We’re well into 2009. How are you doing on your big goals for this year? If you are still plodding along the path, consider the Progress Principle as a refreshing perspective for enjoying the journey along the way.

The pleasure of reaching a goal - like getting a promotion or finishing a big project - surely gives us a momentary emotional boost. We feel delighted, perhaps even euphoric, for maybe an hour or a day or a couple of days.

But more often than not, when success is within reach, and some final event confirms what we’ve already begun to expect, at the end of our quest, we typically feel more of a sense of relief and the pleasure of closure. We celebrate momentarily and often ask, what’s next?

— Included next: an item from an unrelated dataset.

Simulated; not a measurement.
{"formula": "YAuO2", "space_group": "R-3m", "property": "Seebeck coefficient against doping and temperature", "of": {"carriers": "electrons"}, "method": {"name": "Boltzmann equation at a constant relaxation time, on r²SCAN's bands with spin–orbit coupling", "program": "The DFT code and BoltzTraP2 26.3.1", "known_error": "In our only tests with gaps over 1 eV in r²SCAN, on three oxides and TiCoSb, whose gaps reach 2.2 eV, it fell short of all 14 measured coefficients, typically by a third."}, "notes": ["BoltzTraP2 interpolated the bands from 486 k-points that symmetry leaves distinct, and misses further points near the edges by about 1 meV.", "Each mass is that of one parabolic band with as many electrons and the same conductivity or Seebeck coefficient.", "The values without an axis are for grains of all orientations side by side.", "While one sign of carrier conducts, the coefficient depends on how the relaxation time changes with energy, and not on its length. The second set of values has scattering in proportion to the density of states, which in doped crystals missed measurements by more, nearly always falling short, and sometimes had the wrong sign.", "The highest power factor is sought among the dopings of 10¹⁷ to 10²¹ per cm³ that give the coefficient the carriers' own sign, and leave the Fermi level within 0.5 eV of the gap.", "Doping only moves the Fermi level in the static crystal's bands, which is crude at 10²¹ per cm³. Phonon drag and polarons are left out, and whether the crystal can be so doped or so heated isn't calculated.", "The remaining notes are on the crystal's structure and ground state.", "In our tests on compounds of Rh, Ir, Pd, Pt or Au with oxygen or a halogen, the gap in r²SCAN was typically 30 to 50% narrower than HSE06's, which may itself be too wide.", "With spin–orbit coupling a gap in r²SCAN is usually too narrow, so it needn't be nearer the real one than the gap without."], "values": {"net_doping_per_cm3": [1e+18, 1e+19, 1e+20, 1e+21], "seebeck_coefficient_microvolt_per_K": {"300 K": [-503, -308, -131, -34], "600 K": [-595, -397, -208, -70], "900 K": [-652, -454, -260, -104]}, "seebeck_coefficient_with_scattering_by_density_of_states_microvolt_per_K": {"300 K": [-452, -258, -93, -8], "600 K": [-541, -344, -158, -20], "900 K": [-591, -393, -201, -39]}, "seebeck_coefficient_by_axis_microvolt_per_K": {"a": {"300 K": [-503, -307, -130, -34], "600 K": [-594, -396, -207, -68], "900 K": [-650, -452, -259, -102]}, "c": {"300 K": [-506, -310, -134, -38], "600 K": [-600, -402, -213, -79], "900 K": [-660, -462, -270, -117]}}, "conductivity_over_relaxation_time_1e18_per_ohm_m_s": {"300 K": [0.067, 0.67, 6.4, 51], "600 K": [0.062, 0.62, 6.1, 49], "900 K": [0.057, 0.57, 5.6, 46]}, "conductivity_over_relaxation_time_by_axis_1e18_per_ohm_m_s": {"a": {"300 K": [0.085, 0.84, 8.1, 63], "600 K": [0.078, 0.78, 7.6, 61], "900 K": [0.071, 0.71, 7.0, 56]}, "c": {"300 K": [0.032, 0.32, 3.1, 27], "600 K": [0.03, 0.3, 3.0, 26], "900 K": [0.029, 0.29, 2.8, 25]}}, "fermi_level_above_the_conduction_band_bottom_eV": {"300 K": [-0.09, -0.03, 0.06, 0.29], "600 K": [-0.23, -0.11, 0.03, 0.28], "900 K": [-0.4, -0.22, -0.03, 0.25]}, "conductivity_mass_in_electron_masses": {"300 K": [0.42, 0.42, 0.44, 0.55], "600 K": [0.45, 0.45, 0.47, 0.57], "900 K": [0.49, 0.49, 0.5, 0.61]}, "seebeck_mass_in_electron_masses": {"300 K": [1.1, 1.1, 1.1, 1.2], "600 K": [1.1, 1.1, 1.1, 1.2], "900 K": [1.1, 1.1, 1.1, 1.3]}, "highest_power_factor_over_relaxation_time_1e10_W_per_m_K2_s": {"300 K": 11, "600 K": 29, "900 K": 52}, "doping_at_that_power_factor_per_cm3": {"300 K": 9e+19, "600 K": 3e+20, "900 K": 5e+20}, "seebeck_coefficient_at_that_power_factor_microvolt_per_K": {"300 K": -136, "600 K": -139, "900 K": -138}, "gap_of_these_bands_eV": 2.72}, "structure": {"cell": {"a": 3.556, "c": 18.08}, "sites": [["Y", "3a", 0, 0, 0], ["Au", "3b", 0, 0, 0.5], ["O", "6c", 0, 0, 0.3883]], "relaxed_in": "r²SCAN", "starting_structure": "a calculated one from the Alexandria database"}, "ground_state": {"method": "r²SCAN", "program": "dft", "energy_above_hull_meV_per_atom": 60, "magnetic_order": "none"}, "notes_on_the_results": {"notes": ["The bands have a gap of 2.72 eV, against a gap of 3.02 eV without spin–orbit coupling.", "Within 0.3 eV of their bottom, the conduction bands have minima at the zone-boundary point k = (0.5, 0, 0.5) (3 valleys). Here k is in the reciprocal axes of the conventional cell. Valleys with a barrier of under 15 meV between them count as one."]}, "run_times": {"this_property": ["r²SCAN+SOC single point with band energies (4 atoms, 196 k-points, bands at 66 k-points): 13 s on 4 vCPUs (Intel Xeon).", "r²SCAN+SOC single point with band energies, 2 runs (4 atoms, 196 k-points): 6 s (bands at 189 k-points) and 21 s (bands at 259 k-points) on 16 vCPUs (Intel Xeon).", "BoltzTraP2, band interpolation and Boltzmann transport (4 atoms, 4 bands, 486 irreducible k-points): 7 s on 4 vCPUs (Intel Xeon).", "BoltzTraP2, band interpolation and search for valleys (4 atoms, 4 bands, 486 irreducible k-points): 4 s on 4 vCPUs (Intel Xeon).", "Together these used 8.8 vCPU-minutes."]}}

Jon Haidt, a social psychologist at The University of Virginia, and author of The Happiness Hypothesis, says that animals get a rush of dopamine – the pleasure neurotransmitter – when they do something that advances their evolutionary interests and moves them ahead in the game of survival. Haidt uses this example: Food and sex give pleasure. This pleasure reinforces our behaviors – we want more.

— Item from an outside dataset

than our DFT code's. Stiff vibrations are the harmonic ones above 1300 cm⁻¹, of the atoms around the reacting bonds alone. An atom's moment is that within its Voronoi cell. A slab's gap and edges are those of the whole thin slab at its k-points, surface states and underside included, so they aren't the material's own. Those points omit Γ, so they can overstate even the slab's gap, and serve only to compare states. Where a molecule has no bound empty level, its LUMO is a state of its box. The dipole is the whole cell's, and is positive where its positive end is on top. Bader's charges are left out where their basins were doubtful, and on a slab with covalent bonds between like atoms, where their signs can mislead. Hirshfeld's are on another scale, and are usually several times smaller.", "in_order": [{"state": "the surface before the step", "is": "a minimum", "bonded_neighbours_Å": {"Si46": "Si45 2.33, Si37 2.33, Si43 2.33"}, "hirshfeld_charges_e": {"Si46": 0.02}, "moments_muB": {"cell": 1.0, "Si46": 0.67}, "gap_eV": {"r²SCAN+rVV10": 1.1, "HSE06-D3(BJ)": 1.49}, "band_edges_from_the_vacuum_eV": {"r²SCAN+rVV10": {"highest_filled": -5.06, "lowest_empty": -3.96}, "HSE06-D3(BJ)": {"highest_filled": -5.3, "lowest_empty": -3.8}}, "dipole_e_Å": -0.01}, {"state": "the arriving gas", "is": "a molecule of CH₃F", "lengths_Å": {"F76–C72": 1.39}, "stiff_vibrations_per_cm": [1467, 1481, 1483, 3018, 3108, 3110], "bonded_neighbours_Å": {"C72": "H75 1.09, H73 1.09, H74 1.09, F76 1.39", "F76": "C72 1.39"}, "hirshfeld_charges_e": {"C72": 0.0, "F76": -0.14}, 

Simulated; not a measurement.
{"material": "A free film of rutile (P4₂/mnm) GeO2 with (110) faces, 4 layers of cations thick, in a 2×1 cell, at its crystal's own lattice, with 2 × (O replaced by NH) on each face of the cell", "series": ["A free film of a compound in the phase rutile (P4₂/mnm) with (110) faces, 4 layers of cations thick, in a 2×1 cell, at its crystal's own lattice, with 2 × (O replaced by NH) on each face of the cell. What changes is the compound.", "A free film of rutile (P4₂/mnm) GeO2 with (110) faces, 4 layers of cations thick, in a 2×1 cell, at its crystal's own lattice, with both faces ended alike. What changes is the ending."], "method": "Plane-wave PAW DFT in VASP 6.6.1, with static nuclei and a 600 eV cutoff, on a neutral periodic film of Ge16O28N4H4 with 14 Å of vacuum and a dipole correction. It was cut from the crystal's r²SCAN+rVV10 structure (indexed on a cell of 4.404, 4.404 and 2.875 Å at 90.0°, 90.0° and 90.0°), with a face of 5.749 × 6.228 Å at 90.0°. Energies are on a 3×3 k-mesh. Levels are on a 3×4 one with Γ, which can miss a band's edge, and so are HSE06's energies, as differences from r²SCAN+rVV10's. One-shot HSE06 is HSE06's energy and levels on r²SCAN+rVV10's orbitals, without self-consistency. There is no vibrational energy, substrate or electrode. The learned potential PET-MAD, with an electrostatic term of ours, relaxed 346 arrangements of a face on 1 cut between the layers of cations, with the inside held, and then 21 whole films. With its steps, r²SCAN+rVV10 relaxed 1 structure. No larger cell was searched, and no other phase unless the film fell into it. Every atom was free, with no symmetry. The other functionals' values are single points on that structure and on its crystal's. By our own marks, a film keeps its phase if at most a twentieth of its middle layers' bonds break, as few are new, and as vectors they lie within 0.35 Å of the crystal's on average.", "known_errors": ["We have no measured energy for this sort of ending.", "The crystals' ionisation energies in HSE06, one-shot or self-consistent, against 9 from photoemission on oxides and GaN: 7% off on average (our mark is 10%), and 3 are too large in size; the changes between them are 71% off (mark 50%), and 24 of 27 go the right way. This missed our marks.", "A search with twice the effort, from another seed, found a lower form, by over 0.02 J/m², in 4 of 34 films with an ending or moved ions that keep their phase. The largest gain was 0.09 J/m², or 8% of their mean surface energy.", "With hydrogen on the faces, the levels depend on which of several nearly tied arrangements is lowest. In 33 of our first 94 watered films with several forms, those within 0.1 eV of each other differed by over 0.5 eV in the vacuum's step, and by up to 1.9 eV, or 30% of an ionisation energy.", "In PBEsol, Quantum ESPRESSO's energies for each area differ from VASP's by 1.1% on average, in 77 of our bare films.", "On average over the 2 of our bare GeO2 films that had both, one-shot HSE06 differs from self-consistent HSE06 by 0.6% in the energy for each area, -0.03 eV (-0.3%) in the ionisation energy and -0.04 eV (-0.9%) in the gap."], "thickness_at_the_crystal's_density_nm": 1.25, "r²SCAN+rVV10_phase": "Of the 60 bonds that its middle has as cut, it has broken 0, and it has made 0 new. As vectors they lie 0.07 Å from the crystal's. The coordination there is 6.0. So it keeps its phase.", "energies": {"about": "The film's energy over that of its crystal and the gases, for the area of its two faces, so it's their mean. The cell takes up 4 NH3 and gives off 4 H2O, as free molecules at 0 K.", "surface_energy_J_per_m2": {"r²SCAN+rVV10": 1.556, "r²SCAN": 1.324, "PBEsol": 1.082, "LDA": 1.319, "one-shot HSE06": 1.127, "spread_as_percent_of_the_main_value": 30}, "the_compound's_usual_phase": "rutile (P4₂/mnm)", "the_film's_energy_over_that_phase's_crystal_and_the_gases_meV_per_cation": {"r²SCAN+rVV10": 434.7, "r²SCAN": 370.0, "PBEsol": 302.3, "LDA": 368.5, "one-shot HSE06": 314.9}, "coverage": "5.59 × (O replaced by NH) per nm²", "energy_of_the_change_from_the_bare_film_eV": {"for": "each (O replaced by NH)", "r²SCAN+rVV10": 0.149, "r²SCAN": 0.187, "PBEsol": 0.093, "LDA": 0.048, "one-shot HSE06": 0.112, "methods_agree_on_the_sign": "yes"}}, "r²SCAN+rVV10_stress": {"about": "The film's stress beyond its crystal's, as the mean of its two faces. It's positive where a face would shrink, and x is along the cell's first axis.", "surface_stress_N_per_m": {"xx": 1.95, "yy": -0.83, "xy": -0.07}}, "levels_eV": {"the_top's_vacuum_over_the_bottom's": {"r²SCAN+rVV10": 0.01, "r²SCAN": 0.01, "PBEsol": 0.01, "LDA": 0.01}, "about_the_edges": "Against the vacuum beside each face. The film's own edges are its last filled and first empty levels, wherever in the film they lie. The crystal's edges are those of the bulk, placed by the mean potential at the middle layers' cations, so they leave out surface states and confinement.", "the_film's_own_edges": {"r²SCAN+rVV10": {"top": {"ionisation_energy": 5.86, "electron_affinity": 3.65}, "bottom": {"ionisation_energy": 5.85, "electron_affinity": 3.64}, "gap": 2.21}, "one-shot HSE06": {"top": {"ionisation_energy": 6.66, "electron_affinity": 3.34}, "bottom": {"ionisation_energy": 6.65, "electron_affinity": 3.33}, "gap": 3.32}}, "the_crystal's_edges": {"r²SCAN+rVV10": {"top": {"ionisation_energy": 6.42, "electron_affinity": 3.96}, "bottom": {"ionisation_energy": 6.41, "electron_affinity": 3.95}, "gap": 2.46}, "one-shot HSE06": {"top": {"ionisation_energy": 7.32, "electron_affinity": 3.64}, "bottom": {"ionisation_energy": 7.31, "electron_affinity": 3.63}, "gap": 3.68}}, "change_in_the_crystal's_ionisation_energy_from_the_bare_film_as_the_faces'_mean": {"r²SCAN+rVV10": -2.12, "one-shot HSE06": -2.11, "methods_agree_on_the_sign": "yes"}}, "r²SCAN+rVV10_structure": {"about": "Coordinations are Hoppe's effective ones, with their weighted bond lengths. An anion's charge is Bader's, with its hydrogens'. A face's anions are those down to 1.2 Å under its outer layer of cations.", "space_group_within_0.05_A": "Pc", "its_cut_leaves_two_like_faces": true, "the_crystal": {"coordination": 6.0, "bond_A": 1.887, "bader_charge_e": 2.6, "anions": ["8 O on 3 cations at 1.89 Å, -1.30 e"]}, "layers_of_cations_from_the_top": {"coordination": [5.3, 6.0, 6.0, 5.3], "bond_A": [1.892, 1.887, 1.887, 1.892], "bader_charge_e": [2.43, 2.59, 2.59, 2.43]}, "spacings_between_them_A": [3.115, 3.129, 3.115], "their_changes_from_the_crystal's_percent": [0.0, 0.5, 0.0], "each_face's_anions_and_any_foreign_ones_inside": {"top": ["1 N on 3 cations at 1.86 Å, -1.54 e", "1 NH2 on 2 cations at 1.97 Å, -0.46 e", "1 O on 2 cations at 1.80 Å, -1.26 e", "5 O on 3 cations at 1.92 Å, -1.29 e"], "bottom": ["1 N on 3 cations at 1.86 Å, -1.54 e", "1 NH2 on 2 cations at 1.97 Å, -0.46 e", "1 O on 2 cations at 1.80 Å, -1.26 e", "5 O on 3 cations at 1.92 Å, -1.29 e"]}, "cell_A": [[5.749, 0.0, 0.0], [0.0, 6.228, 0.0], [0.0, 0.0, 27.5]], "fractional_positions": {"H": "0.4948 0.8832 0.7449; 0.4965 0.1476 0.7430; 0.4963 0.6472 0.2570; 0.4946 0.3829 0.2551", "N": "0.4999 0.0124 0.7225; 0.7513 0.6878 0.6806; 0.7511 0.1875 0.3194; 0.4997 0.5120 0.2775", "O": "0.0100 0.0156 0.7172; 0.2558 0.3241 0.6760; 0.2541 0.6970 0.6746; 0.7500 0.3024 0.6722; 0.4983 0.0031 0.6295; 0.0053 0.0029 0.6269; 0.0037 0.5003 0.5988; 0.4998 0.5006 0.5981; 0.7508 0.8060 0.5581; 0.7508 0.1963 0.5575; 0.2518 0.8058 0.5570; 0.2518 0.1965 0.5569; 0.0003 0.5012 0.5108; 0.5025 0.5011 0.5105; 0.5024 0.0010 0.4896; 0.0002 0.0011 0.4893; 0.2517 0.6963 0.4431; 0.2518 0.3057 0.4430; 0.7507 0.6961 0.4425; 0.7507 0.3058 0.4420; 0.4997 0.0003 0.4019; 0.0035 0.0001 0.4012; 0.0051 0.5026 0.3731; 0.4982 0.5028 0.3705; 0.7498 0.8020 0.3278; 0.2539 0.1966 0.3254; 0.2556 0.8238 0.3240; 0.0098 0.5152 0.2828", "Ge": "0.7630 0.9923 0.6767; 0.2457 0.0073 0.6746; 0.9967 0.5093 0.6655; 0.5088 0.5110 0.6639; 0.5009 0.0015 0.5609; 0.0014 0.0014 0.5597; 0.7512 0.5008 0.5538; 0.2517 0.5012 0.5533; 0.2516 0.0010 0.4468; 0.7511 0.0007 0.4462; 0.0013 0.5012 0.4403; 0.5008 0.5013 0.4392; 0.5086 0.0106 0.3361; 0.9965 0.0090 0.3345; 0.2455 0.5069 0.3254; 0.7628 0.4920 0.3233"}}, "run_times": ["a crystal's r²SCAN+rVV10 relaxation in VASP, with steps from PET-MAD (6 atoms): 347 s on 16 vCPUs (AMD EPYC).", "a search of the faces with the learned potential PET-MAD, 4 runs (24 to 52 atoms): 70 to 139 s each on 16 vCPUs (Intel Xeon).", "a film's r²SCAN+rVV10 relaxation in VASP, with steps from PET-MAD, 2 runs (24 to 52 atoms): 463 to 791 s each on 16 vCPUs (AMD EPYC).", "a film's single points in VASP, in r²SCAN+rVV10, r²SCAN, PBEsol and the LDA, with Bader's charges by critic2, 2 runs (24 to 52 atoms): 715 to 2,299 s each on 16 vCPUs (AMD EPYC, Intel Xeon).", "a film's one-shot HSE06 single point in VASP, after one in r²SCAN+rVV10, 2 runs (24 to 52 atoms): 902 to 2,338 s each on 16 vCPUs (AMD EPYC).", "a crystal's single points in VASP, in r²SCAN+rVV10, r²SCAN, PBEsol and the LDA, with Bader's charges by critic2, 2 runs (6 to 12 atoms): 170 to 456 s each on 8 vCPUs (AMD EPYC, Intel Xeon).", "a crystal's one-shot HSE06 single point in VASP, after one in r²SCAN+rVV10, 3 runs (6 to 12 atoms): 287 to 627 s each on 16 vCPUs (AMD EPYC, Intel Xeon).", "a crystal's single points in VASP, in r²SCAN+rVV10, r²SCAN, PBEsol and the LDA, with Bader's charges by critic2 (6 atoms): 267 s on 16 vCPUs (AMD EPYC).", "a molecule's r²SCAN+rVV10 relaxation in VASP, and its single points in the other functionals, 2 runs (3 to 4 atoms): 344 to 457 s each on 16 vCPUs (AMD EPYC, Intel Xeon)."]}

Here’s how Haidt says it works, though. Behavior reinforcement works best when it comes seconds, not minutes later. Think about how difficult it would be to teach a dog the game of fetch if you were to reward him with a treat 10 minutes after he retrieved the ball. There would be no connection between the behavior and the reward. The same is true for people. Our brains feel pleasure when we take a step in the right direction but it has difficulty making a connection between an accomplishment on Friday with actions or rewards on Monday.

The point is this: contentment is a short-lived feeling of release after a goal is achieved. Another way to put it is that many small goals equals many sources of pleasure.

Haidt puts it this way: in pursuit of the goal, it is the journey that counts, not the destination. We know that most of the pleasure we experience along the way comes with each step that brings us closer to our ultimate destination.

Think about it. The final step in the process is often no more thrilling than the pleasure of taking off a heavy backpack – a sense of relief.

Thus, the Progress Principle: Pleasure comes more from making progress towards our goals than from achieving them. Importantly, Haidt says that people win at the “game of life” through the use of this Progress Principle by achieving high status, a good reputation, genuine friendships, a supportive mate, accumulating resources and rearing children to be successful at the same game. Or as the ancient proverb goes, "many small steps make the journey of life."